Jonathan Chait at NYMag‘s Dail Intel has a cheerful perspective on “The Obama-Romney Confidence Gap“:
As the general election begins, it’s apparent that a wide gap in confidence has opened up between the two campaigns. The Obama campaign is bordering on cocky, utterly dismissive of Mitt Romney and warning against overconfidence. Obviously, campaigns always strive to convey confidence, with even the slightest hints of pessimism seen as potentially unleashing a self-defeating cycle of doom.
So this admission, from the director of the Karl Rove–affiliated Republican Super-PAC “American Crossroads,” is unusual and telling:
Mr. Law said, Crossroads research suggests that Mr. Obama’s campaign has started to gain traction among critical swing voters by arguing that Republicans, including Mr. Romney, favor an “economic plutocracy” in which middle-class voters can no longer count on financial security, even though they work hard and play by the rules.

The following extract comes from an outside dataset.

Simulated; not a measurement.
{"formula": "GdAuSn", "space_group": "P6_3mc", "property": "surface energy and work function", "of": {"face": "(1 0 -1 0)", "termination": "half a plane of Gd, with AuSn at 1.36 Å beneath it as cut"}, "method": {"name": "r²SCAN on a slab", "program": "dft", "known_error": "In our r²SCAN tests on four faces of Fe and Ni, work functions were 0.25 to 1.0 eV too low, and Fe's mean surface energy matched measurement; other magnets' are untested."}, "notes": ["The slab was started in the crystal's magnetic order, and no other was tried at the face.", "The surface stress is rough: in our test on one face of a metal, it went from 0.8 to 1.9 N/m with the mesh and the thickness.", "The moments are sizes, for each element's outermost atoms, however deep those lie. Each is within a sphere whose radius is about 0.4 of its atom's shortest bond, so a change in that bond at the face changes the value by that alone.", "The cut leaves half of one plane on each side, and a face that ends in a whole plane can have very different values.", "The cut breaks 17.0 Gd–Au (3.02 to 3.64 Å), 17.0 Gd–Sn (3.19 to 3.41 Å), 5.7 Au–Sn (2.82 Å) and 5.7 Gd–Gd (3.75 Å) bonds per nm², for the two new faces together.", "The slab is bare and stoichiometric. A learned potential (PET-OMat, with Tb for Gd) chose its cut and starting positions, from which r²SCAN relaxed it. A reconstruction may have been missed, and no other thickness was tried.", "The values leave out spin–orbit coupling.", "The remaining notes are on the crystal's structure and ground state.", "A real form can lie above another if it is made at high pressure or temperature. DFT can also misrank two forms, as r²SCAN puts rutile above anatase, and hcp Co above bcc.", "r²SCAN can choose the wrong magnetic order in a metal."], "caution": "The crystal's structure or ground state is in some doubt; see the notes after the results.", "values": {"surface_energy_J_per_m2": 1.35, "work_function_eV": 2.64, "tensile_surface_stress_averaged_over_directions_N_per_m": -0.1, "outer_atoms_move_out_from_slab_middle_A": {"Gd": -0.51}, "moment_within_spheres_of_topmost_atoms_μB": {"Gd": 7.13}, "their_moment_within_spheres_in_the_crystal_μB": {"Gd": 7.11}}, "structure": {"cell": {"a": 4.7, "c": 7.505}, "sites": [["Gd", "2a", 0, 0, 0], ["Au", "2b", "1/3", "2/3", 0.1755], ["Sn", "2b", "1/3", "2/3", 0.7754]], "relaxed_in": "r²SCAN", "starting_structure": "a calculated one from the Materials Project", "slab": {"atoms": 24, "thickness_A": 16.3, "surface_cell": {"a": 4.7, "b": 7.51, "gamma": 90.0}}}, "ground_state": {"method": "r²SCAN", "program": "dft", "energy_above_hull_meV_per_atom": 33, "magnetic_order": "antiferromagnetic"}, "notes_on_the_results": {"notes": ["Another cut of this face gives 1.33 J/m².", "The remaining notes are on the crystal's structure and ground state.", "The crystal lies 33 meV per atom above another structure of this formula, one from the Materials Project in space group F-43m.", "A non-collinear magnetic order, of which none was calculated, is likely to be lower."]}, "run_times": {"this_property": ["The learned potential PET-OMat, first guess at the structure, which DFT may not use (12 atoms): 9 s on 4 vCPUs (Intel Xeon).", "The learned potential PET-OMat, screening and relaxations of candidate slabs, 3 runs (at most 96 atoms): from 42 s (1 face) to 2.7 min (12 faces) on 16 vCPUs (Intel Xeon), summing to 4.2 min.", "r²SCAN relaxation in a fixed cell, 6 runs (spin-polarised, cell with vacuum): from 2.4 min (24 atoms, 40 k-points, 6 steps) to 9.6 min (48 atoms, 16 k-points, 6 steps) on 16 vCPUs (Intel Xeon), summing to 31 min.", "r²SCAN single point, 10 runs (spin-polarised): from 60 s (12 atoms, 756 k-points) to 8.2 min (48 atoms, 30 k-points, cell with vacuum) on 16 vCPUs, summing to 31 min.", "Together these used 18 vCPU-hours.", "These runs were for 6 cuts of its faces together."]}}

“His argument is: ‘The reason you feel bad is not because I’ve been an inadequate president but because the rules of the game are stacked against you,’ ” Mr. Law said. Calling it a “dystopian vision,” he added, “that narrative has some gravitational pull.”
In other words, their research shows that Obama’s campaign to frame the economic debate is working. It’s genuinely quite rare for campaigns (or, in this case, quasi-campaigns) to make that sort of confession…
From the Buzzfeed article, “It’s ‘Game On’ in Chicago“:
… The Obama machine’s singular goal: to keep the president in his job by raising and spending hundreds of millions of dollars to recreate the momentum of 2008. There are now close to 700 hundred full time employees, an entire floor of office space, thousands of volunteers in well over 100 field offices across all 50 states, and the most impressive digital team a presidential campaign has ever assembled. There’s been experimentation—the tech team figured out a way to make the Obama website display perfectly on any device, a feat that wouldn’t have been possible even a year ago—and the entire office was designed to resemble a Silicon Valley start-up. The digital department is the largest in headquarters. Messina even consulted with Palo Alto execs to find the “best practices,” says an Obama official, including carpets (quieter), mixing the staffs on the floor into teams rather than departments, bouncy balls, and communicating with instant messages and Twitter. “We ensure maximum collaboration so people don’t sit with their departments, they sit in teams,” Messina told BuzzFeed…
These days, the campaign’s Rapid Response team has reached out to reporters covering Romney, providing a rebuttal to every speech. They’re also in full-on courtship mode with a press that complains of a lack of access to Romney and his top aides. Obama’s headquarters averaged about ten visits a week from reporters over the past month, aides said. David Axelrod, whose official title of “senior campaign advisor” understates his role as guru and decision-maker, was at the office everyday last month. (On Thursday “Axe,” as he is known among the staff, took the afternoon off to attend the Cubs opening day with Mayor Rahm Emanuel; at his seats over the dugout, he caught a foul ball.)